"If Global Warming is Real, Then Why Is It So Cold?" asks Pierce Nahigyan. Short answer: because weather and climate aren't the same thing. Only slightly longer answer: average temperatures are going up (just as extreme weather events are increasing in frequency), but that doesn't mean it's supposed to be 72 degrees in New England in January, any more than accepting evolution requires us to accept that somewhere a monkey is turning into a human as we speak. Another way of putting it: what's in front of your face is not the whole world.
Justice Department files civil lawsuit against ex-Halliburton subsidiary and two other corporations for some of the, ah, work they did for our Army in Iraq. Said "work" included using a refrigerated trailer as a morgue freezer and as a potable ice freezer without cleaning in between. Enjoy that cola, brave soldiers! One question: why not have the Army freeze its own ice, rather than use a private contractor?
Julia Angwin helps you stop at least some data brokers from collecting all your personal information and selling it to other corporations. You know, so grieving parents don't get emails the week after their child dies, because that kind of stuff happens -- or just so that private corporations (not to mention identity thieves!) don't know every damn thing about you. It's not paranoia, it's privacy.
Good news, everyone! Shell Oil Co. is abandoning plans to drill in the Arctic for 2014. About this time last year, they were abandoning plans to drill in 2013, at least in part because they had some, er, troubles drilling in the cold; this year they're facing some financial reversals and, of course, the Ninth Circuit's ruling that our government had improperly sold drilling leases in the Arctic (during Tha Bush Mobb's rule, what a big surprise).

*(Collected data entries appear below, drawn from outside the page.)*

Relaxed structures: Fm-3m AgBr(100) on C2221 BaNb2O6(001)

6 cells of AgBr(100) on 2 of BaNb2O6(001), with [011] along [100]; the film is strained by +0.5% and −4.5% in the plane and +2.2% along its normal. The learned potential PET-MAD placed the film on the substrate, for up to three pairs of terminations. DFT then relaxed up to 6 Å on each side of the interface, with the rest of the substrate held and the rest of the film rigid, and the same atoms of each slab alone.

The interface (48 Ag, 16 Ba, 48 Br, 32 Nb and 96 O atoms), relaxed in r2SCAN+rVV10:
240
Lattice="4.1449 6.5462 0 -10.3389 6.5462 0 0 0 57.6" pbc="T T F"
O -8.47 7.717 7.064
O -1.228 7.717 7.064
Ba -0.67 0.49 7.611
Ba -3.767 7.036 7.611
O -1.747 5.418 8.293
O -4.844 11.964 8.293
O -6.136 6.444 8.588
O 1.106 6.444 8.588
O -1.153 2.72 8.743
Nb -7.777 7.43 8.664
Nb -0.535 7.43 8.664
O -4.25 9.266 8.743
O -3.871 2.596 8.937
O -6.968 9.142 8.937
Nb -2.562 4.058 9.225
Nb -5.659 10.604 9.225
O -3.993 5.252 9.691
O 3.249 5.252 9.691
O -9.46 7.784 9.735
O -2.218 7.784 9.735
O -6.394 4.073 10.293
O 0.848 4.073 10.293
Nb -0.201 2.594 10.474
Nb -3.298 9.14 10.474
Nb -5.666 5.988 10.57
Nb 1.576 5.988 10.57
O -1.638 1.045 10.923
O -7.368 6.712 10.86
O -0.126 6.712 10.86
O -4.735 7.592 10.923
O -1.889 3.863 10.963
O -4.986 10.409 10.963
O 0.383 2.346 12.377
O -5.099 5.236 12.356
O 2.142 5.236 12.356
Ba -9.627 6.11 12.418
Ba -2.385 6.11 12.418
O -2.714 8.892 12.377
Ba -6.964 8.956 12.414
Ba 0.278 8.956 12.414
O -1.648 1.053 13.729
O -4.745 7.599 13.729
O -1.924 3.805 13.807
O -7.337 6.639 13.809
O -0.095 6.639 13.809
O -5.021 10.351 13.807
Nb -0.508 2.466 14.134
Nb -3.605 9.013 14.134
Nb -5.643 5.69 14.178
Nb 1.598 5.69 14.178
O 0.838 4.049 14.579
O -2.259 10.595 14.579
O 0.803 1.269 14.926
O -3.876 5.315 14.926
O 3.365 5.315 14.926
O -2.294 7.815 14.926
O -7.037 9.036 15.274
O 0.205 9.036 15.274
Nb -2.782 3.878 15.675
Nb -7.892 7.141 15.719
Nb -0.65 7.141 15.719
Nb -5.879 10.425 15.675
O -1.2 2.753 16.043
O -6.077 6.434 16.046
O 1.165 6.434 16.046
O -4.297 9.3 16.043
O -8.683 5.507 16.124
O -1.441 5.507 16.124
Ba -0.748 0.474 17.499
Ba -6.494 4.112 17.499
O -3.47 4.146 17.502
Ba 0.748 4.112 17.499
Ba -3.845 7.02 17.499
O -8.329 7.91 17.496
O -1.087 7.91 17.496
O -6.567 10.692 17.502
O -1.449 5.493 18.874
O -4.546 12.04 18.874
O -1.173 2.741 18.952
O -6.099 6.453 18.955
O 1.143 6.453 18.955
O -4.27 9.287 18.952
Nb -2.589 4.08 19.279
Nb -7.793 7.402 19.323
Nb -0.551 7.402 19.323
Nb -5.686 10.626 19.279
O -3.935 2.497 19.724
O -7.032 9.043 19.724
O 0.779 1.231 20.072
O -3.9 5.278 20.072
O 3.342 5.278 20.072
O -2.318 7.777 20.072
O -6.399 4.057 20.419
O 0.843 4.057 20.419
Nb -0.315 2.668 20.82
Nb -3.412 9.214 20.82
Nb -5.544 5.951 20.865
Nb 1.698 5.951 20.865
O -1.897 3.793 21.189
O -7.359 6.658 21.191
O -0.118 6.658 21.191
O -4.994 10.339 21.189
O -4.753 7.586 21.269
O 2.489 7.586 21.269
O 0.369 2.367 22.639
Ba -3.825 2.496 22.629
O -5.101 5.179 22.629
O 2.103 5.197 22.628
Ba -9.583 6.103 22.614
Ba -2.334 6.081 22.58
Ba -6.943 9.064 22.634
O -2.722 8.909 22.65
O -4.679 7.542 24.03
O 2.514 7.575 24.014
O -1.932 3.744 24.108
O -7.328 6.705 24.076
O -0.153 6.721 24.08
O -5.016 10.283 24.131
Nb -3.498 9.219 24.447
Nb -0.411 2.696 24.455
Nb -5.401 5.878 24.475
Nb 1.814 5.919 24.486
O -6.422 4.067 24.793
O 0.826 4.075 24.788
O -6.927 11.723 25.118
O -3.872 5.117 25.227
O -9.524 7.819 25.244
O -2.35 7.841 25.366
Nb -0.615 7.218 25.838
Nb -7.82 7.262 25.815
O -7.077 8.994 25.871
O 0.114 8.956 25.915
Nb -2.603 3.99 26.302
O -6.042 6.395 26.293
O 1.162 6.389 26.273
Nb -5.734 10.642 26.263
O -1.124 2.767 26.364
O -4.269 9.347 26.404
O -8.634 5.542 26.539
O -1.403 5.492 26.544
Ba -6.122 4.022 27.429
Ba 0.983 4.094 27.458
Ag -4.474 7.549 27.71
O -6.635 10.831 27.839
O -3.383 4.014 27.942
Br -8.051 7.845 28.776
Br -1.377 7.63 28.887
Ag -6.137 13.044 28.882
Ag -3.29 2.354 29.717
Br -5.023 6.101 29.835
Br -4.099 9.869 29.835
Ag -2.477 5.233 29.903
Br 1.853 6.174 29.959
Br -0.711 3.195 30.058
Ag -6.708 10.394 30.171
Ag -7.983 5.847 30.634
Ag -1.827 8.518 31.743
Br -3.325 2.511 32.644
Ag -3.751 5.263 32.557
Br -9.886 6.849 32.641
Br -7.905 10.056 32.593
Br -1.085 5.883 32.686
Ag -5.145 10.667 32.733
Ag -0.457 3.073 32.805
Br -6.471 4.658 32.816
Ag 1.735 6.36 32.761
Ag -7.063 7.42 32.816
Br -4.369 7.997 32.867
Ag -3.068 2.509 35.632
Br -0.309 3.055 35.632
Ag -6.514 4.691 35.632
Br -3.755 5.237 35.632
Ag -0.996 5.783 35.632
Br 1.764 6.328 35.632
Ag -9.961 6.874 35.632
Br -7.202 7.419 35.632
Ag -4.442 7.965 35.632
Br -1.683 8.51 35.632
Ag -7.888 10.147 35.632
Br -5.129 10.692 35.632
Br -3.068 2.509 38.566
Ag -0.309 3.055 38.566
Br -6.514 4.691 38.566
Ag -3.755 5.237 38.566
Br -0.996 5.783 38.566
Ag 1.764 6.328 38.566
Br -9.961 6.874 38.566
Ag -7.202 7.419 38.566
Br -4.442 7.965 38.566
Ag -1.683 8.51 38.566
Br -7.888 10.147 38.566
Ag -5.129 10.692 38.566
Ag -3.068 2.509 41.5
Br -0.309 3.055 41.5
Ag -6.514 4.691 41.5
Br -3.755 5.237 41.5
Ag -0.996 5.783 41.5
Br 1.764 6.328 41.5
Ag -9.961 6.874 41.5
Br -7.202 7.419 41.5
Ag -4.442 7.965 41.5
Br -1.683 8.51 41.5
Ag -7.888 10.147 41.5
Br -5.129 10.692 41.5
Br -3.068 2.509 44.433
Ag -0.309 3.055 44.433
Br -6.514 4.691 44.433
Ag -3.755 5.237 44.433
Br -0.996 5.783 44.433
Ag 1.764 6.328 44.433
Br -9.961 6.874 44.433
Ag -7.202 7.419 44.433
Br -4.442 7.965 44.433
Ag -1.683 8.51 44.433
Br -7.888 10.147 44.433
Ag -5.129 10.692 44.433
Br -0.303 3.061 47.299
Br -3.749 5.243 47.299
Br 1.769 6.334 47.299
Br -7.196 7.425 47.299
Br -1.677 8.516 47.299
Br -5.123 10.698 47.299
Ag -3.067 2.512 47.606
Ag -6.513 4.694 47.606
Ag -0.994 5.785 47.606
Ag -9.959 6.876 47.606
Ag -4.44 7.967 47.606
Ag -7.887 10.149 47.606
Ag -0.297 3.07 50.098
Ag -3.744 5.252 50.098
Ag 1.775 6.343 50.098
Ag -7.19 7.434 50.098
Ag -1.671 8.525 50.098
Ag -5.118 10.708 50.098
Br -3.057 2.527 50.486
Br -6.503 4.71 50.486
Br -0.984 5.801 50.486
Br -9.949 6.891 50.486
Br -4.431 7.983 50.486
Br -7.877 10.165 50.486

The strained slab of Fm-3m AgBr(100) alone (48 Ag and 48 Br atoms), relaxed in r2SCAN+rVV10:
96
Lattice="4.1449 6.5462 0 -10.3389 6.5462 0 0 0 34.56" pbc="T T F"
Br -1.16 3.565 6.796
Br -4.616 5.748 6.803
Br -8.059 7.918 6.809
Br 1.326 6.569 6.877
Br -2.117 8.758 6.902
Br -5.574 10.933 6.858
Ag -0.328 0.807 7.413
Ag -3.758 2.978 7.397
Ag 1.704 3.978 7.394
Ag -7.222 5.154 7.413
Ag -1.74 6.165 7.389
Ag -5.198 8.35 7.402
Ag -3.716 5.188 9.529
Ag -0.268 3.005 9.564
Ag -7.165 7.369 9.563
Ag 1.791 6.282 9.749
Ag -5.093 10.643 9.712
Ag -1.653 8.467 9.79
Br -3.032 2.482 10.057
Br -6.479 4.666 10.065
Br -0.988 5.727 10.057
Br -9.93 6.838 10.061
Br -4.433 7.913 10.062
Br -7.876 10.093 10.059
Ag -3.079 2.481 12.93
Br -0.32 3.026 12.93
Ag -6.525 4.663 12.93
Br -3.766 5.208 12.93
Ag -1.007 5.754 12.93
Br 1.753 6.299 12.93
Ag -9.972 6.845 12.93
Br -7.212 7.39 12.93
Ag -4.453 7.936 12.93
Br -1.694 8.481 12.93
Ag -7.899 10.118 12.93
Br -5.14 10.663 12.93
Br -3.079 2.481 15.864
Ag -0.32 3.026 15.864
Br -6.525 4.663 15.864
Ag -3.766 5.208 15.864
Br -1.007 5.754 15.864
Ag 1.753 6.299 15.864
Br -9.972 6.845 15.864
Ag -7.212 7.39 15.864
Br -4.453 7.936 15.864
Ag -1.694 8.481 15.864
Br -7.899 10.118 15.864
Ag -5.14 10.663 15.864
Ag -3.079 2.481 18.797
Br -0.32 3.026 18.797
Ag -6.525 4.663 18.797
Br -3.766 5.208 18.797
Ag -1.007 5.754 18.797
Br 1.753 6.299 18.797
Ag -9.972 6.845 18.797
Br -7.212 7.39 18.797
Ag -4.453 7.936 18.797
Br -1.694 8.481 18.797
Ag -7.899 10.118 18.797
Br -5.14 10.663 18.797
Br -3.079 2.481 21.731
Ag -0.32 3.026 21.731
Br -6.525 4.663 21.731
Ag -3.766 5.208 21.731
Br -1.007 5.754 21.731
Ag 1.753 6.299 21.731
Br -9.972 6.845 21.731
Ag -7.212 7.39 21.731
Br -4.453 7.936 21.731
Ag -1.694 8.481 21.731
Br -7.899 10.118 21.731
Ag -5.14 10.663 21.731
Br -0.314 3.032 24.597
Br -3.76 5.214 24.597
Br 1.758 6.305 24.597
Br -7.207 7.396 24.597
Br -1.688 8.487 24.597
Br -5.134 10.669 24.597
Ag -3.077 2.483 24.904
Ag -6.524 4.665 24.904
Ag -1.005 5.756 24.904
Ag -9.97 6.847 24.904
Ag -4.451 7.938 24.904
Ag -7.897 10.12 24.904
Ag -0.308 3.041 27.395
Ag -3.754 5.223 27.395
Ag 1.764 6.314 27.395
Ag -7.201 7.406 27.395
Ag -1.682 8.497 27.395
Ag -5.128 10.679 27.395
Br -3.067 2.498 27.784
Br -6.514 4.681 27.784
Br -0.995 5.772 27.784
Br -9.96 6.863 27.784
Br -4.441 7.954 27.784
Br -7.888 10.136 27.784

The interface (48 Ag, 16 Ba, 48 Br, 32 Nb and 96 O atoms), relaxed in r2SCAN+rVV10:
240
Lattice="4.1449 6.5462 0 -10.3389 6.5462 0 0 0 56" pbc="T T F"
O -3.538 4.302 6.841
O -6.635 10.848 6.841
O -8.517 7.919 6.862
O -1.275 7.919 6.862
Ba -0.614 0.413 7.249
Ba -3.711 6.959 7.249
Ba -6.068 3.888 7.327
Ba 1.174 3.887 7.327
O -1.166 2.786 8.212
O -1.509 5.539 8.197
O -6.118 6.441 8.227
O 1.124 6.441 8.227
O -4.263 9.332 8.212
O -4.606 12.085 8.197
Nb -2.677 4.016 8.446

But I'm sure the adverse PR coming from good folks like us had something to do with it, too.
Finally, more good news: Newark, NJ passes a paid sick leave law, mandating that businesses with more than 10 employees grant five paid days off a year. Newark becomes the second New Jersey municipality (after Jersey City), and seventh nationwide, to pass a paid sick leave law. But am I the only one wondering if a Mayor Cory Booker would've vetoed it? (He praised the law after it passed, but he's a Senator now, in a Congress that's won't get that bill done.)